问题
So, I imported a dataset with 178 observations and 8 variables. Then end goal was to eliminate all observations that were the same across three of those variables (2, 5, and 6). This proved quite easy using the unique command.
mav2 <- unique(mav[,c(2,5,6)])
The resulting mav2
dataframe produced 55 observations, getting rid of all the duplicates! Unfortunately, it also got rid of the other five variables that I did not use in the unique command (1,3,4,7, and 8). I initially tried adding the two dataframes, of course this did not work since they were of unequal size. I have also tried merging the two, but this fails and just gives the an output of the first dataset with all 178 observations.
The second dataset (mav2
) did produce a new column (row.names
) which is the row number for each observation from the initial dataset.

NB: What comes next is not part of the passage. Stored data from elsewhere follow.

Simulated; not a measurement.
{"formula": "ScNbO4", "space_group": "Pnc2", "property": "Seebeck coefficient against doping and temperature", "of": {"carriers": "holes"}, "method": {"name": "Boltzmann equation at a constant relaxation time, on HSE06's bands with spin–orbit coupling, as our own script fitted them to its levels and r²SCAN's", "program": "The DFT code and BoltzTraP2 26.3.1", "known_error": "In our only tests with gaps over 1 eV in r²SCAN, on three oxides and TiCoSb, whose gaps reach 2.2 eV, it fell short of all 14 measured coefficients, typically by a third."}, "notes": ["BoltzTraP2 interpolated the bands from 206 k-points that symmetry leaves distinct, and misses further points near the edges by about 1 meV.", "Each mass is that of one parabolic band with as many holes and the same conductivity or Seebeck coefficient.", "The values without an axis are for grains of all orientations side by side.", "While one sign of carrier conducts, the coefficient depends on how the relaxation time changes with energy, and not on its length. The second set of values has scattering in proportion to the density of states, which in doped crystals missed measurements by more, nearly always falling short, and sometimes had the wrong sign.", "Doping only moves the Fermi level in the static crystal's bands, which is crude at 10²¹ per cm³. Phonon drag and polarons are left out, and whether the crystal can be so doped or so heated isn't calculated.", "The remaining notes are on the crystal's structure and ground state.", "In a wide-gap oxide of Ti, V, Nb, Ta, Mo or W, the gap in r²SCAN is typically 0 to 15% below the measured edge of absorption, by our tests."], "caution": "Some of these results are doubtful; see the notes after them.", "values": {"net_doping_per_cm3": [1e+18, 1e+19, 1e+20, 1e+21], "seebeck_coefficient_microvolt_per_K": {"300 K": [767, 569, 371, 179], "600 K": [842, 643, 445, 249], "900 K": [879, 680, 482, 284]}, "seebeck_coefficient_with_scattering_by_density_of_states_microvolt_per_K": {"300 K": [728, 530, 334, 151], "600 K": [808, 610, 412, 217], "900 K": [852, 654, 456, 260]}, "seebeck_coefficient_by_axis_microvolt_per_K": {"a": {"300 K": [766, 568, 372, 197], "600 K": [903, 705, 507, 314], "900 K": [931, 733, 534, 335]}, "b": {"300 K": [810, 612, 414, 216], "600 K": [864, 666, 467, 267], "900 K": [890, 692, 493, 294]}, "c": {"300 K": [756, 558, 360, 166], "600 K": [819, 621, 423, 226], "900 K": [856, 658, 460, 262]}}, "conductivity_over_relaxation_time_1e18_per_ohm_m_s": {"300 K": [0.0054, 0.054, 0.54, 5.2], "600 K": [0.0048, 0.048, 0.48, 4.7], "900 K": [0.0043, 0.043, 0.43, 4.2]}, "conductivity_over_relaxation_time_by_axis_1e18_per_ohm_m_s": {"a": {"300 K": [0.0017, 0.017, 0.16, 1.5], "600 K": [0.002, 0.02, 0.2, 2.0], "900 K": [0.0023, 0.023, 0.23, 2.4]}, "b": {"300 K": [0.003, 0.03, 0.3, 3.3], "600 K": [0.0035, 0.035, 0.35, 3.6], "900 K": [0.0034, 0.034, 0.34, 3.3]}, "c": {"300 K": [0.012, 0.12, 1.1, 11], "600 K": [0.0089, 0.089, 0.89, 8.4], "900 K": [0.0071, 0.071, 0.71, 6.8]}}, "fermi_level_below_the_valence_band_top_eV": {"300 K": [-0.17, -0.11, -0.05, 0.02], "600 K": [-0.39, -0.27, -0.15, -0.02], "900 K": [-0.63, -0.45, -0.27, -0.09]}, "conductivity_mass_in_electron_masses": {"300 K": [5.2, 5.2, 5.2, 5.4], "600 K": [5.9, 5.9, 5.9, 6.0], "900 K": [6.6, 6.6, 6.6, 6.7]}, "seebeck_mass_in_electron_masses": {"300 K": [8.3, 8.3, 8.3, 8.0], "600 K": [7.4, 7.4, 7.4, 7.3], "900 K": [6.6, 6.6, 6.6, 6.5]}, "highest_power_factor_over_relaxation_time_1e10_W_per_m_K2_s": {"300 K": 17, "600 K": 29, "900 K": 34}, "doping_at_that_power_factor_per_cm3": {"300 K": 1e+21, "600 K": 1e+21, "900 K": 1e+21}, "seebeck_coefficient_at_that_power_factor_microvolt_per_K": {"300 K": 179, "600 K": 249, "900 K": 284}, "gap_of_these_bands_eV": 4.91}, "structure": {"cell": {"a": 5.104, "b": 4.813, "c": 5.705}, "sites": [["Sc", "2a", 0, 0, 0], ["Nb", "2b", 0.5, 0, 0.3667], ["O", "4c", 0.189, 0.2115, 0.2853], ["O", "4c", 0.337, 0.7397, 0.5658]], "relaxed_in": "r²SCAN", "starting_structure": "a calculated one from the Alexandria database"}, "ground_state": {"method": "r²SCAN", "program": "dft", "energy_above_hull_meV_per_atom": 14, "magnetic_order": "none"}, "notes_on_the_results": {"notes": ["The holes are so heavy that they may hop rather than move in bands, which the calculation assumes.", "The bands are r²SCAN's, corrected by a fit to HSE06's own levels at 43 k-points. Near the edges the fit misses a point that is left out of it by about 6 meV, on average.", "The bands have a gap of 4.91 eV, against a gap of 3.82 eV in r²SCAN with spin–orbit coupling.", "Within 0.3 eV of their top, the valence bands have maxima at Γ (one valley), at Γ (one valley, 0.04 eV lower), at the zone-boundary point k = (0, 0.5, 0) (one valley, 0.12 eV lower), at Γ (one valley, 0.15 eV lower) and further off at other points. Here k is in the reciprocal axes of the conventional cell. Valleys with a barrier of under 15 meV between them count as one.", "The highest power factor is sought among the dopings of 10¹⁷ to 10²¹ per cm³ that give the coefficient the carriers' own sign, and leave the Fermi level within 0.5 eV of the gap. At 300, 600 and 900 K it is still rising at one of those limits.", "The remaining notes are on the crystal's structure and ground state.", "The crystal lies 14 meV per atom above another structure of this formula, one from the Materials Project in space group P2/c."]}, "run_times": {"this_property": ["r²SCAN+SOC single point with band energies, 5 runs (12 atoms, 72 k-points): from 9 s (bands at 12 k-points) to 27 s (bands at 84 k-points) on 16 vCPUs (AMD EPYC), summing to 82 s.", "Gaussian-process model of a hybrid's correction to the bands, 3 runs: 2 to 3 s each on 4 vCPUs (AMD EPYC), summing to 7 s.", "HSE06+SOC single point with band energies, 2 runs (12 atoms, 36 k-points, light settings): 69 s (bands at 13 k-points) and 1.8 min (bands at 18 k-points) on 16 vCPUs (AMD EPYC).", "BoltzTraP2, band interpolation and Boltzmann transport (12 atoms, 28 bands, 206 irreducible k-points): 7 s on 4 vCPUs (AMD EPYC).", "BoltzTraP2, band interpolation and search for valleys (12 atoms, 28 bands, 206 irreducible k-points): 3 s on 4 vCPUs (AMD EPYC).", "Together these used 70 vCPU-minutes."]}}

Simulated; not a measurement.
{"formula": "K2Ba(SO4)2", "space_group": "R-3m", "property": "spin–orbit splittings at the band edges", "method": {"name": "r²SCAN with spin–orbit coupling", "program": "dft", "known_error": "In our tests on 11 semiconductors with no atom heavier than tellurium, r²SCAN's split-off energies were typically 5% under the measured ones (in Carrier and Wei, arXiv:cond-mat/0403409), while its gaps are usually too narrow, and its spin splittings have had only one test against measurement (Sakano et al., arXiv:1205.3005)."}, "notes": ["The bands, and so the gap, were made self-consistent with spin–orbit coupling, with no atom moved.", "The crystal has an inversion, which with time reversal keeps every level twofold, so no band's spins are split.", "The remaining notes are on the crystal's structure and ground state.", "The gap in r²SCAN is typically 20 to 30% too narrow, by our tests."], "structure": {"cell": {"a": 5.531, "c": 21.504}, "sites": [["K", "6c", 0, 0, 0.202], ["Ba", "3a", 0, 0, 0], ["S", "6c", 0, 0, 0.4071], ["O", "6c", 0, 0, 0.3381], ["O", "18h", 0.1461, 0.8539, 0.5698]], "relaxed_in": "r²SCAN", "starting_structure": "a calculated one, made by putting other elements into a structure from the Materials Project or the Crystallography Open Database and relaxing it with the learned potential PET-OMat"}, "values": {"r²SCAN_gap_without_the_coupling_eV": 6.73, "r²SCAN_gap_with_the_coupling_eV": 6.74, "valence_top_at": "Γ", "conduction_bottom_at": "Γ", "valence_spin_splitting_meV": 0, "valence_spin_splitting_coefficient_α_eV_Å": 0, "conduction_spin_splitting_meV": 0, "conduction_spin_splitting_coefficient_α_eV_Å": 0}, "ground_state": {"method": "r²SCAN", "program": "dft", "energy_above_hull_meV_per_atom": 0, "magnetic_order": "none"}, "notes_on_the_results": {"notes": ["Without the coupling, neither edge is a threefold level that lies clear of the other bands, so no split-off energy is given."]}, "run_times": {"this_property": ["r²SCAN+SOC single point with band energies (13 atoms, 4×4×4 k-mesh, with a search for the band edges over many further k-points): 9 s on 16 vCPUs (AMD EPYC)."]}}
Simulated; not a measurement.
{"material": "amorphous B₀.₆Al₀.₄O₁.₅ on Si", "family": "amorphous insulators on silicon, germanium and other cubic channels", "design": {"channel": "Si", "host": "B", "guest": "Al", "share": 0.4, "nitrogen": 0}, "what": "one periodic stack of amorphous B₀.₆Al₀.₄O₁.₅ and Si(001), with two interfaces", "formula": "Al23B35O103Si88", "method": "A stack is periodic, with two abrupt interfaces on Si(001), and has no native oxide, interlayer, hydrogen or fixed charge. The insulator has just enough extra anions to take the electrons of the faces' cut bonds. The insulator was melted and quenched between the faces by the learned potential PET-MAD, with every mass set to 25 u, under restraints that keep the channel whole, its back bonds free of anions, the anions apart and the film unpolarised. Then r²SCAN relaxed it for up to about eight steps at one k-point, with the channel's inner planes held, and lined up the two sides by the potentials at their atoms. The insulator's edges are medians over 6 cells of the glass alone, which PET-MAD quenched and r²SCAN relaxed. They are from PBE0 with 1/ε∞ of exact exchange, in one snapshot of PET-MAD's zero-point and 300 K vibrations. The channel's edges are HSE06's at r²SCAN's lattice, with the valence edge raised as spin–orbit coupling raises r²SCAN's. The code is our DFT code, but for the channel's lattice and spin–orbit shift and the glass's ε∞, which are VASP's.", "check_against_measurements": {"summary": "This method failed its check, against internal photoemission from one group on 12 channels and photoemission from seven groups on silicon. Between channels, a change in the insulator's conduction edge over the channel's valence edge was 0.68 eV off (root mean square), where 0.5 was allowed and predicting no change gives 0.70. A change of insulator was 0.69 eV off for electrons, against 0.64, and 0.87 for holes, against 0.92. Without silica, both were about twice as far off as predicting no change. Against internal photoemission, the conduction edges of insulators other than silica lay 0.5 eV too low on silicon, on average, and 0.5 eV too high on germanium. Barriers for holes were 0.7 eV too high on average, and Al₂O₃'s and HfO₂'s on silicon 0.9 to 2.3 eV too high. Nine of the alloy channels weren't compared, SiGe among them. The channel's gap, which the barrier for electrons subtracts, is unchecked, as are the density, the permittivity and the bonds.", "properties": {}}, "caveats": ["The potential feels no long-range field, and it sets where the ions near the interface end up, and so the interface's dipole. Melting eight pairs again in r²SCAN moved their mean barriers by up to 0.7 eV, and the standard errors leave that out.", "A stack has a gap if r²SCAN gives it over 0.3 eV at its one k-point. The others are averaged in, and the mean is unsound if they are the majority.", "By our own rule, a cell is partly crystallised if its cations' strongest Bragg peak is over half a perfect crystal's. Glassy ones have 0.15 to 0.4 of it, and some lie between.", "The hybrid's gaps of these glasses can miss those of real films by about 2 eV either way. Silica's is 9.9 eV against a measured 8.9 (Afanas'ev and Stesmans, 2000)."], "this_stack": {"electron_barrier_ev": 2.187, "hole_barrier_ev": 5.516, "r2scan_gap_at_one_k_point_ev": 1.308}, "mean_of_all_stacks": {"electron_barrier_ev": 2.439, "hole_barrier_ev": 5.264, "percent_with_a_gap": 90.0}, "partly_crystallised": false, "strongest_bragg_peak_of_the_cations": 0.169, "mean_atom_of_the_channel_faces": {"bonds_to_insulator_anions": 2.0, "bonds_to_insulator_cations": 0.0, "bonds_along_the_face": 0.0, "share_with_under_four_bonds": 0.0}, "largest_force_left_ev_angstrom": 0.053, "quench_ps": 13.8, "structure_from_learned_potential": {"lattice_angstrom": [[10.88, 0.0, 0.0], [0.0, 10.88, 0.0], [0.0, 0.0, 32.457]], "sites_fractional": [["Si", 0.0243, 0.0275, 0.4204], ["Si", 0.2328, 0.2297, 0.4158], ["Si", 0.0424, 0.5297, 0.4201], ["Si", 0.2373, 0.7519, 0.4181], ["Si", 0.5244, 0.0216, 0.4155], ["Si", 0.723, 0.2324, 0.4166], ["Si", 0.517, 0.5215, 0.4178], ["Si", 0.725, 0.7241, 0.4203], ["Si", 0.1297, 0.379, 0.3763], ["Si", 0.3772, 0.1248, 0.3754], ["Si", 0.124, 0.8847, 0.3765], ["Si", 0.3768, 0.6342, 0.3777], ["Si", 0.6201, 0.3764, 0.3759], ["Si", 0.8765, 0.1284, 0.3787], ["Si", 0.631, 0.8732, 0.377], ["Si", 0.8769, 0.6206, 0.3811], ["Si", 0.9992, 0.254, 0.3358], ["Si", 0.252, 0.0006, 0.3341], ["Si", 0.9977, 0.7508, 0.337], ["Si", 0.2554, 0.5039, 0.3353], ["Si", 0.498, 0.2524, 0.3341], ["Si", 0.7553, 0.0004, 0.3358], ["Si", 0.5016, 0.7542, 0.335], ["Si", 0.7535, 0.4992, 0.3362], ["Si", 0.125, 0.125, 0.2933], ["Si", 0.375, 0.375, 0.2933], ["Si", 0.125, 0.625, 0.2933], ["Si", 0.375, 0.875, 0.2933], ["Si", 0.625, 0.125, 0.2933], ["Si", 0.875, 0.375, 0.2933], ["Si", 0.625, 0.625, 0.2933], ["Si", 0.875, 0.875, 0.2933], ["Si", 0.0, 0.0, 0.2514], ["Si", 0.25, 0.25, 0.2514], ["Si", 0.0, 0.5, 0.2514], ["Si", 0.25, 0.75, 0.2514], ["Si", 0.5, 0.0, 0.2514], ["Si", 0.75, 0.25, 0.2514], ["Si", 0.5, 0.5, 0.2514], ["Si", 0.75, 0.75, 0.2514], ["Si", 0.125, 0.375, 0.2095], ["Si", 0.375, 0.125, 0.2095], ["Si", 0.125, 0.875, 0.2095], ["Si", 0.375, 0.625, 0.2095], ["Si", 0.625, 0.375, 0.2095], ["Si", 0.875, 0.125, 0.2095], ["Si", 0.625, 0.875, 0.2095], ["Si", 0.875, 0.625, 0.2095], ["Si", 0.0, 0.25, 0.1676], ["Si", 0.25, 0.0, 0.1676], ["Si", 0.0, 0.75, 0.1676], ["Si", 0.25, 0.5, 0.1676], ["Si", 0.5, 0.25, 0.1676], ["Si", 0.75, 0.0, 0.1676], ["Si", 0.5, 0.75, 0.1676], ["Si", 0.75, 0.5, 0.1676], ["Si", 0.125, 0.125, 0.1257], ["Si", 0.375, 0.375, 0.1257], ["Si", 0.125, 0.625, 0.1257], ["Si", 0.375, 0.875, 0.1257], ["Si", 0.625, 0.125, 0.1257], ["Si", 0.875, 0.375, 0.1257], ["Si", 0.625, 0.625, 0.1257], ["Si", 0.875, 0.875, 0.1257], ["Si", 0.0008, 0.999, 0.082], ["Si", 0.2499, 0.2475, 0.085], ["Si", 0.0, 0.4992, 0.0848], ["Si", 0.249, 0.7517, 0.0845], ["Si", 0.5005, 0.9982, 0.0824], ["Si", 0.7497, 0.2448, 0.0823], ["Si", 0.4978, 0.5021, 0.084], ["Si", 0.7506, 0.7498, 0.0802], 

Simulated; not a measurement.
{"formula": "Sr8Mg2Ag", "space_group": "C2/m", "property": "relaxed structure and formation energy", "method": {"name": "r²SCAN", "program": "dft", "known_error": "On alloys and other crystals with few anions or none in our tests, it missed measured formation enthalpies by 0.05 eV per atom and volumes by 1.5% on average. Its competing phases and elements may have used any of our builds. Put on one zero, their energies agreed within 0.13 meV per atom in nine of ten, but about one magnetic run in fifty ended in another state."}, "notes": ["A learned potential took the relaxation's first steps, and DFT finished it. No distortion of lower symmetry was looked for, except any that an order of spins or orbitals brings, so the crystal may be unstable against one.", "The hull is built from a list of measured and predicted phases of these elements, in the same method. Most of those were relaxed by a learned potential and then loosely by DFT, which in a few left the potential's cell as it was.", "In our tests the cohesive energies of 22 transition metals missed by 0.4 eV per atom on average, and a compound carries its elements' errors in proportion.", "The states at the Fermi level are averaged over about 0.1 eV.", "A label such as Sr1 counts that element's sites, in the structure's order.", "The formation energy is relative to fcc Sr (ferromagnetic in r²SCAN, unlike the real metal; the moments lower that metal by about 8 meV per Sr atom), hcp Mg and fcc Ag.", "Our list of phases has no other structure of this formula, so none was compared."], "values": {"formation_energy_eV_per_atom": -0.022, "energy_above_hull_meV_per_atom": 61, "cohesive_energy_eV_per_atom": 1.9, "band_gap_eV": 0.0, "states_at_fermi_level_per_eV_per_atom": 1.19, "unenhanced_sommerfeld_coefficient_mJ_per_K2_per_mol_of_atoms": 2.81, "density_g_per_cm3": 2.96, "volume_Å3_per_atom": 43.77, "magnetic_order": "none", "dimensions_of_bonding": 3, "is_polar": false, "nearest_neighbours_Å": {"Sr–Ag": 3.27, "Sr–Mg": 3.56}, "neighbours": {"Sr1": "1 Ag at 3.40 Å, 8 Sr at 3.93 to 4.38 Å and 2 Mg at 3.94 Å", "Sr2": "1 Ag at 3.27 Å, 3 Mg (1 at 3.62 and 2 at 3.74 Å) and 7 Sr at 3.97 to 4.25 Å", "Sr3": "3 Mg (1 at 3.58 and 2 at 3.83 Å) and 10 Sr at 3.97 to 4.71 Å [1 more Mg at 4.44 Å]", "Sr4": "1 Mg at 3.56 Å, 2 Ag at 3.58 Å and 10 Sr at 3.80 to 4.71 Å", "Mg": "9 Sr at 3.56 to 3.94 Å", "Ag": "8 Sr (2 at 3.27, 2 at 3.40 and 4 at 3.58 Å) [cube]"}, "lowest_mixture_of_other_formulas": [{"formula": "Sr", "share_of_atoms": 0.409}, {"formula": "Sr5Ag2", "space_group": "C2/c", "share_of_atoms": 0.318, "formation_energy_eV_per_atom": -0.168, "structure_is_from": "Alexandria"}, {"formula": "SrMg2", "space_group": "P6_3/mmc", "share_of_atoms": 0.273, "formation_energy_eV_per_atom": -0.111, "structure_is_from": "the Materials Project"}], "energy_above_that_mixture_meV_per_atom": 61}, "structure": {"cell": {"a": 20.96, "b": 6.056, "c": 7.956, "beta": 107.53}, "sites": [["Sr", "4i", 0.0934, 0, 0.4306], ["Sr", "4i", 0.1507, 0, 0.9612], ["Sr", "4i", 0.2926, 0, 0.7032], ["Sr", "4i", 0.4782, 0, 0.2153], ["Mg", "4i", 0.3166, 0, 0.2765], ["Ag", "2a", 0, 0, 0]], "relaxed_in": "r²SCAN", "before_relaxation": {"source": "a calculated one from the Alexandria database", "space_group": "C2/m", "cell": {"a": 20.973, "b": 5.999, "c": 7.97, "beta": 107.29}, "sites": [["Sr", "4i", 0.0941, 0, 0.4358], ["Sr", "4i", 0.153, 0, 0.9631], ["Sr", "4i", 0.2928, 0, 0.6999], ["Sr", "4i", 0.4774, 0, 0.2161], ["Mg", "4i", 0.317, 0, 0.2771], ["Ag", "2a", 0, 0, 0]]}}, "notes_on_the_results": {"notes": ["The relaxation ended with a net 0.26 μB in its cell of 11 atoms, which counts as only a trace, so the final run had no spin."]}, "run_times": {"relaxation_and_ground_state": ["The learned potential PET-MAD, first guess at the structure, which DFT may not use (11 atoms): 21 s on 4 vCPUs (AMD EPYC).", "r²SCAN single point, 2 runs (11 atoms): 14 s (72 k-points, light settings) and 54 s (24 k-points, spin-polarised) on 4 vCPUs (Intel Xeon).", "r²SCAN single point (11 atoms, 72 k-points, spin-polarised, light settings): 24 s on 16 vCPUs (AMD EPYC).", "r²SCAN relaxation, 2 runs (11 atoms): 16 s (200 k-points, 4 steps) and 2.7 min (80 k-points, spin-polarised, 8 steps) on 16 vCPUs (AMD EPYC).", "r²SCAN single point with band energies (11 atoms, 120 k-points, bands at 156 k-points): 17 s on 16 vCPUs (AMD EPYC).", "Together these used 65 vCPU-minutes."]}}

If anyone could help me out on getting all 8 initial variables into a dataset with only the 55 unique observations, I would be very appreciative. Thanks in advance.
回答1:
I think what you want is duplicated
, a function similar to unique
that returns the indices of the duplicated elements.
So
mav2 <- mav[!duplicated(mav[,c(2,5,6)]),]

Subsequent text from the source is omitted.